Latest report from India's regulator shows the country's intense competition is eroding the mobile operators' ARPU levels

April 9, 2010

3 Min Read
India's Mobile ARPU on the Slide

It's already well known and documented, but the latest quarterly Indian Telecom Services Performance Indicators report from the Telecom Regulatory Authority of India (TRAI) , which covers the final three months of 2009, shows how intensifying competition is hitting the ARPU (average revenue per user) levels at India's mobile operators.

According to the report's statistics, the monthly ARPU levels for GSM service users in India decreased by 12.4 percent to 144 Indian Rupees (US$3.26), compared with the aggregate ARPU level of INR164 ($3.71) in the three months to the end of September. During the first three months of 2009, the GSM ARPU level was INR205 ($4.64).

The CDMA service ARPU level also dipped during the fourth quarter, by more than 7 percent to INR82 ($1.86).

ARPU levels have been in steady decline for some time as more and more operators entered the market and subscriber numbers grew (there were more than 525 million mobile lines activated at the end of 2009), but this sharp drop can be attributed to the tariff war started by Tata Teleservices Ltd. in June 2009.

And ARPU levels aren't set to stabilize any time soon, according to a recent report from Pyramid Research . It estimates that ARPU levels will continue to decrease during the next four years, though the rate of decline will tail off as each year passes.

The news comes just as the country's operators wait to see which of them will emerge from the 3G spectrum auction with new airwaves, and attempt to find the right data services strategies to help boost their ARPU levels. (See India 3G: And They're Off! and MTS India Puts Its Faith in Data.)

But it's not only ARPU levels that are dropping: There has also been a decline in the monthly average minutes of usage (MOU) levels too. For GSM it declined by 2.8 percent to 411 minutes per month in the fourth quarter of 2009 from 423 in the previous quarter.

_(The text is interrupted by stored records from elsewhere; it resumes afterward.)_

Relaxed structures: PtNiSi2

A uniaxial stress strained PtNiSi2 along [010]. Positive strain is tensile. Indices refer to the conventional cell of the ordered crystal (Pmc21). The atoms and the rest of the lattice relaxed, so that the only stress is the imposed one.

PtNiSi2 (Pmc21), +1.2% uniaxial strain along [010], relaxed in r2SCAN (VASP):
{"group": "Pmc2_1", "cell": {"a": 3.429, "b": 5.882, "c": 5.365}, "sites": [["Ni", "2a", 0, 0.05, 0.5038], ["Pt", "2b", 0.5, 0.4324, 0.5015], ["Si", "2a", 0, 0.309, 0.1761], ["Si", "2b", 0.5, 0.149, 0.8186]]}

PtNiSi2 (Pmc21), +1.2% uniaxial strain along [010], relaxed in PBEsol (VASP):
{"group": "Pmc2_1", "cell": {"a": 3.424, "b": 5.849, "c": 5.346}, "sites": [["Ni", "2a", 0, 0.0527, 0.5065], ["Pt", "2b", 0.5, 0.4313, 0.4998], ["Si", "2a", 0, 0.31, 0.1754], ["Si", "2b", 0.5, 0.146, 0.8183]]}

PtNiSi2 (Pmc21), +2.4% uniaxial strain along [010], relaxed in r2SCAN (VASP):
{"group": "Pmc2_1", "cell": {"a": 3.416, "b": 5.951, "c": 5.346}, "sites": [["Ni", "2a", 0, 0.0487, 0.5039], ["Pt", "2b", 0.5, 0.4332, 0.5019], ["Si", "2a", 0, 0.3079, 0.1768], ["Si", "2b", 0.5, 0.1502, 0.8175]]}

PtNiSi2 (Pmc21), +2.4% uniaxial strain along [010], relaxed in PBEsol (VASP):
{"group": "Pmc2_1", "cell": {"a": 3.408, "b": 5.918, "c": 5.331}, "sites": [["Ni", "2a", 0, 0.0515, 0.5063], ["Pt", "2b", 0.5, 0.4319, 0.5003], ["Si", "2a", 0, 0.3087, 0.176], ["Si", "2b", 0.5, 0.1474, 0.8173]]}

PtNiSi2 (Pmc21), +3.6% uniaxial strain along [010], relaxed in r2SCAN (VASP):
{"group": "Pmc2_1", "cell": {"a": 3.404, "b": 6.021, "c": 5.327}, "sites": [["Ni", "2a", 0, 0.0472, 0.5039], ["Pt", "2b", 0.5, 0.4338, 0.5022], ["Si", "2a", 0, 0.3069, 0.1776], ["Si", "2b", 0.5, 0.1514, 0.8163]]}

PtNiSi2 (Pmc21), +3.6% uniaxial strain along [010], relaxed in PBEsol (VASP):
{"group": "Pmc2_1", "cell": {"a": 3.393, "b": 5.987, "c": 5.316}, "sites": [["Ni", "2a", 0, 0.0501, 0.5061], ["Pt", "2b", 0.5, 0.4326, 0.501], ["Si", "2a", 0, 0.3076, 0.1768], ["Si", "2b", 0.5, 0.1487, 0.8161]]}

PtNiSi2 (Pmc21), +3.6% uniaxial strain along [010], other dimensions held, relaxed in r2SCAN (VASP):
{"group": "Pmc2_1", "cell": {"a": 3.444, "b": 6.021, "c": 5.382}, "sites": [["Ni", "2a", 0, 0.046, 0.5022], ["Pt", "2b", 0.5, 0.4341, 0.5032], ["Si", "2a", 0, 0.3087, 0.1788], ["Si", "2b", 0.5, 0.1513, 0.8157]]}

PtNiSi2 (Pmc21), +3.6% uniaxial strain along [010], other dimensions held, relaxed in PBEsol (VASP):
{"group": "Pmc2_1", "cell": {"a": 3.441, "b": 5.987, "c": 5.361}, "sites": [["Ni", "2a", 0, 0.0489, 0.5048], ["Pt", "2b", 0.5, 0.4328, 0.5017], ["Si", "2a", 0, 0.3097, 0.178], ["Si", "2b", 0.5, 0.1481, 0.8155]]}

The GSM operators had been expecting the average MOU to rise as tariffs fell, but as this isn't happening it's likely that there has been in increase in the use of multiple pre-paid SIM cards, which means a growth in the number of people using more than one SIM to make and receive calls. The practice is common in India, with some industry sources estimating that while there are more than 525 million activated lines, there are possibly only 350 million to 400 million unique mobile service users.

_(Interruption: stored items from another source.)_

Ca -3.981 -4.602 -0.001
Ca 0 -4.603 -0.001
Ca 3.981 -4.603 0
Se 1.991 -2.301 -0.006

One Ca vacancy (Ca63O32Se32, charge -2), relaxed in r2SCAN:
127
Lattice="7.9622 -4.6042 0 -7.9622 -4.6042 0 0 0 -35.76" pbc="T T T"
Ca -3.988 -4.631 -35.709
Ca 0.008 -4.574 -35.71
Ca 3.974 -4.575 -35.71
Ca 0.008 -0.029 -35.709
O -3.976 -4.622 -33.462
O 0.002 -4.585 -33.462
O 3.985 -4.585 -33.462
O 0.002 -0.018 -33.462
Ca 0.004 -6.906 -33.311
Ca -3.977 -2.302 -33.311
Ca 0.038 -2.302 -33.112
Ca 3.95 -2.301 -33.112
O 1.995 -6.906 -32.357
Ca -1.987 -4.604 -32.188
Ca 5.975 -4.603 -32.187
O -1.937 -6.906 -32.074
O -2.037 -2.301 -32.073
Ca 1.995 -4.723 -32.028
Ca -5.968 -4.484 -32.028
O 1.994 -2.301 -32.009
Ca -1.787 -6.904 -29.741
Se -3.916 -4.74 -29.738
Se -0.06 -4.466 -29.738
Se 4.047 -4.469 -29.738
Ca -2.186 -2.303 -29.741
Ca 1.994 -2.302 -29.738
Se -0.059 -0.134 -29.739
O 1.994 -2.302 -27.472
O -1.94 -6.906 -27.422
Ca 1.994 -4.72 -27.448
Ca -5.969 -4.488 -27.448
O -2.035 -2.302 -27.422
Ca -1.987 -4.604 -27.29
Ca 5.975 -4.604 -27.291
O 1.994 -6.906 -27.146
Ca 0.037 -2.302 -26.359
Ca 3.951 -2.302 -26.358
Ca 0.005 -6.906 -26.18
Ca -3.98 -2.302 -26.18
O -3.977 -4.621 -26.013
O 0.002 -4.587 -26.012
O 3.985 -4.587 -26.013
O 0.002 -0.017 -26.012
Ca -3.987 -4.635 -23.794
Ca 0.012 -4.574 -23.793
Ca 3.976 -4.573 -23.794
Ca 0.011 -0.031 -23.794
Se -1.981 -6.906 -23.73
Se 1.994 -6.907 -23.668
Se -1.993 -2.303 -23.73
Se 1.997 -2.303 -23.741
Ca -1.98 -6.907 -20.843
Ca 1.99 -6.907 -20.816
Se -3.976 -4.617 -20.761
Se -0.003 -4.591 -20.763
Se 3.987 -4.592 -20.761
Ca -1.996 -2.303 -20.84
Ca 1.99 -2.303 -20.84
Se -0.004 -0.013 -20.764
Se -1.989 -6.907 -17.851
Ca -3.978 -4.607 -17.891
Ca -0.004 -4.603 -17.892
Ca 3.985 -4.603 -17.891
Ca -0.003 -0.003 -17.893
Se 1.99 -6.906 -17.837
Se -1.992 -2.302 -17.847
Se 1.991 -2.304 -17.849
Ca -1.991 -6.907 -14.948
Ca 1.99 -6.907 -14.944
Se -3.981 -4.605 -14.942
Se -0.001 -4.603 -14.943
Se 3.981 -4.605 -14.942
Ca -1.993 -2.303 -14.947
Ca 1.992 -2.302 -14.943
Se -0.001 -0.002 -14.944
Se -1.989 -6.906 -11.971
Se 1.989 -6.907 -11.972
Ca -3.98 -4.605 -12.02
Ca -0.001 -4.604 -12.02
Ca 3.982 -4.603 -12.019
Se -1.989 -2.302 -11.974
Se 1.988 -2.302 -11.968
Ca -0.002 0 -12.02
O -3.982 -4.605 -9.753
O -0.001 -4.604 -9.754
O 3.98 -4.604 -9.753
O -0.001 0 -9.754
Ca 0 -6.906 -9.532
Ca -3.982 -2.302 -9.532
Ca -0.002 -2.302 -9.53
Ca 3.981 -2.302 -9.529
Ca -5.972 -4.604 -8.513
Ca -1.991 -4.604 -8.513
Ca 1.99 -4.604 -8.513
Ca 5.971 -4.604 -8.513
O -1.99 -6.906 -8.336
O 1.99 -6.906 -8.338
O -1.992 -2.302 -8.335
O 1.99 -2.302 -8.336
Se -3.983 -4.605 -6.08
Se -0.001 -4.602 -6.077
Se 3.98 -4.603 -6.08
Se 0 -0.001 -6.079
Ca -1.989 -6.906 -6.009
Ca 1.99 -6.906 -6.01
Ca -1.993 -2.302 -6.009
Ca 1.99 -2.302 -6.008
O 1.991 -6.906 -3.754
O -1.989 -6.906 -3.749
O -1.992 -2.301 -3.748
O 1.991 -2.301 -3.746
Ca -5.971 -4.6 -3.487
Ca -1.99 -4.603 -3.493
Ca 1.991 -4.607 -3.487
Ca 5.972 -4.603 -3.493
Ca -3.979 -6.905 -2.474
Ca 0.001 -6.905 -2.457
Ca 3.98 -6.905 -2.455
Ca -0.002 -2.301 -2.474
O -3.978 -4.608 -2.34
O -0.002 -4.599 -2.34
O 3.984 -4.599 -2.34
O -0.002 -0.003 -2.339
Se -1.983 -6.905 -0.08
Se 1.988 -6.905 -0.133
Se -1.994 -2.302 -0.08
Se 1.992 -2.301 -0.073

Among CDMA users, MOU levels grew during the final quarter of 2009, by 3.2 percent to 318 from 308 in the previous three-month period.

Another metric set to rise is the mobile penetration level. With 525 million lines, mobile teledensity stood at 45 percent at the end of 2009, and this has already increased to 47.9 percent at the end of February 2010. The team at Pyramid Research expects the mobile penetration rate to reach nearly 80 percent by the end of 2014.